What the exercise asks
Find the string "r²SCAN" in the listing below and return each line it appears in.

Material for this task

----

AlAsO₄ [No. 65] by r2SCAN meta-GGA => unit-cell parameter a 5.993 Å, lattice parameter b 6.338 Å, c-axis lattice parameter 2.827 Å, calculated density 5.130 g cm⁻³, nearest-neighbor distance averaged over all atoms 1.826 Å; vs measured: AlAsO4 (trigonal, P3121): density = 3.25 g/cm³ (298 K)
InGa₂AlSb₄ [No. 82] by HSE06 hybrid DFT => unit-cell parameter a 6.251 Å, c-axis lattice parameter 12.47 Å, calculated density 5.236 g cm⁻³, nearest-neighbor distance averaged over all atoms 2.681 Å
PoCl [No. 12] by r²SCAN+D3(BJ) => unit-cell parameter a 13.71 Å, lattice parameter b 4.247 Å, c-axis lattice parameter 10.36 Å, calculated density 6.560 g cm⁻³, nearest-neighbor distance averaged over all atoms 2.745 Å, β (conventional cell) 124.9 deg
Sr₂AuBiO₆ [No. 12], +1.6% biaxial strain in the (010) plane by r2SCAN meta-GGA => unit-cell parameter a 11.55 Å, lattice parameter b 5.504 Å, c-axis lattice parameter 5.237 Å, calculated density 7.306 g cm⁻³, nearest-neighbor distance averaged over all atoms 2.104 Å, minimum first-shell distance around Bi 2.050 Å
KMgP [No. 129] by r2SCAN meta-GGA => unit-cell parameter a 4.441 Å, c-axis lattice parameter 7.565 Å, calculated density 2.101 g cm⁻³, nearest-neighbor distance averaged over all atoms 2.885 Å, mean separation ⟨d⟩ between phosphorus and its 4 closest neighbors 2.623 Å; vs measured: a = 4.446, c = 7.544 Å
Sr₂As₂O₂Te₃ [No. 12] by r2SCAN meta-GGA => unit-cell parameter a 13.94 Å, lattice parameter b 4.118 Å, c-axis lattice parameter 9.621 Å, calculated density 5.305 g cm⁻³, nearest-neighbor distance averaged over all atoms 2.322 Å, β (conventional cell) 123.0 deg
BiInSb₂Te₆ [No. 44] by DFT (PBEsol) => unit-cell parameter a 4.382 Å, lattice parameter b 6.247 Å, c-axis lattice parameter 22.77 Å, calculated density 7.101 g cm⁻³, nearest-neighbor distance averaged over all atoms 3.082 Å
Ta8AlGaGe2 [P422] by r2SCAN meta-GGA => unit-cell parameter a 6.271 Å, c-axis lattice parameter 5.122 Å, calculated density 13.93 g cm⁻³, nearest-neighbor distance averaged over all atoms 2.638 Å, minimum first-shell distance around Ta 2.676 Å, largest Ta–ligand distance in the first coordination shell 3.351 Å
MoNiGa [No. 74] by r2SCAN meta-GGA => unit-cell parameter a 4.757 Å, lattice parameter b 4.885 Å, c-axis lattice parameter 6.685 Å, calculated density 9.593 g cm⁻³, nearest-neighbor distance averaged over all atoms 2.512 Å
V₂MoTe₆ [No. 12] by r²SCAN+rVV10 => unit-cell parameter a 17.27 Å, lattice parameter b 3.558 Å, c-axis lattice parameter 8.027 Å, calculated density 7.023 g cm⁻³, nearest-neighbor distance averaged over all atoms 2.626 Å, β (conventional cell) 112.5 deg
B2 PdCu [No. 221], -0.5% biaxial strain in the (111) plane by r2SCAN meta-GGA => unit-cell parameter a 2.974 Å, calculated density 10.73 g cm⁻³, nearest-neighbor distance averaged over all atoms 2.570 Å, minimum first-shell distance around Cu 2.570 Å, largest Cu–ligand distance in the first coordination shell 2.590 Å, out-of-plane strain ε_⊥ for the (111) orientation 0.365 %; vs measured: unstrained PdCu (β, cP2, Pm-3m): a = 2.96 Å
β-cristobalite SiO₂ [No. 122], +4.5% biaxial strain in the (110) plane by HSE06 hybrid DFT => unit-cell parameter a 5.112 Å, c-axis lattice parameter 7.657 Å, calculated density 1.997 g cm⁻³, nearest-neighbor distance averaged over all atoms 1.613 Å, minimum first-shell distance around O 1.613 Å, largest O–ligand distance in the first coordination shell 1.613 Å; vs measured: unstrained SiO2 (β-cristobalite, I-42d): a = 5.07, c = 7.17 Å; unstrained SiO2 (γ-tridymite (orthorhombic)): density = 2.26 g/cm³ (293 K)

----

Answer box
PoCl [No. 12] by r²SCAN+D3(BJ) => unit-cell parameter a 13.71 Å, lattice parameter b 4.247 Å, c-axis lattice parameter 10.36 Å, calculated density 6.560 g cm⁻³, nearest-neighbor distance averaged over all atoms 2.745 Å, β (conventional cell) 124.9 deg
V₂MoTe₆ [No. 12] by r²SCAN+rVV10 => unit-cell parameter a 17.27 Å, lattice parameter b 3.558 Å, c-axis lattice parameter 8.027 Å, calculated density 7.023 g cm⁻³, nearest-neighbor distance averaged over all atoms 2.626 Å, β (conventional cell) 112.5 deg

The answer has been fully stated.